*** Opening of Page text ***

[Biojava-dev] fetching obsolete/superseding files
Amr AL-Hossary
amr_alhossary at hotmail.com
Wed Apr 27 06:35:03 UTC 2011
It's working well now.
<idStatus>
<record structureId="1HHB" status="OBSOLETE" replacedBy="4HHB 3HHB 2HHB"/>
<record structureId="2HHB" status="CURRENT" replaces="1HHB"/>
<record structureId="3HHB" status="CURRENT" replaces="1HHB"/>
<record structureId="4HHB" status="CURRENT" replaces="1HHB"/>
<record structureId="1CAT" status="OBSOLETE" replacedBy="3CAT"/>
<record structureId="3CAT" status="OBSOLETE" replaces="1CAT"
replacedBy="8CAT 7CAT"/>
<record structureId="7CAT" status="CURRENT" replaces="3CAT"/>
<record structureId="8CAT" status="CURRENT" replaces="3CAT"/>
<record structureId="1KSA" status="OBSOLETE" replacedBy="3ENI"/>
<record structureId="3ENI" status="CURRENT" replaces="1M50 1KSA"/>
<record structureId="1M50" status="OBSOLETE" replacedBy="3ENI"/>
</idStatus>
Thank you
Thank you for update
Amr
--------------------------------------------------
From: "Spencer Bliven" <sbliven at ucsd.edu>
Sent: Wednesday, April 27, 2011 3:58 AM
To: "Amr AL-Hossary" <amr_alhossary at hotmail.com>
Cc: <biojava-dev at lists.open-bio.org>
Subject: Re: [Biojava-dev] fetching obsolete/superseding files
> Amr,
>
> Try checking idStatus again now. The latest PDB website version just went
> into production this afternoon. I currently see
> <record structureId="3CAT" status="OBSOLETE" replaces="1CAT"

*** Close of Page text ***

■ Work to complete: List every structureId that has the status "CURRENT" in the mailing list thread on fetching obsolete/superseding files.

*** Opening of Data section ***

First-principles data

[r²SCAN] Y₂PdAu₃Ga₄ (P4̄m2), neutral native Pd interstitial, 30-atom cell: N(E) within ~0.4 eV of E_F = 0.418 states/eV per atom
[PBEsol] FeCo₂S₄ (I4₁/amd), Cr substitutional on Fe, 1 in 4: N(E) within ~0.4 eV of E_F = 0.735 states/eV per atom
[optB88-vdW] Ta₇PbW₈ (C2/m), far pair: N(E) within ~0.4 eV of E_F = 0.702 states/eV per atom
[r²SCAN] L12 Fe₃Pt (Pm3̄m), Bi substitutional on Pt, 1 in 8: N(E) within ~0.4 eV of E_F = 0.858 states/eV per atom, spin polarization ratio near the Fermi energy = -72.03 %, highest spin magnetic moment among all atomic sites = 3.070 μ_B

La₄InI₅ (No. 12) by optB86b-vdW → volume 38.9 Å³ per atom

*** Close of Data section ***

■ Written solution: 2HHB, 3HHB, 4HHB, 7CAT, 8CAT, 3ENI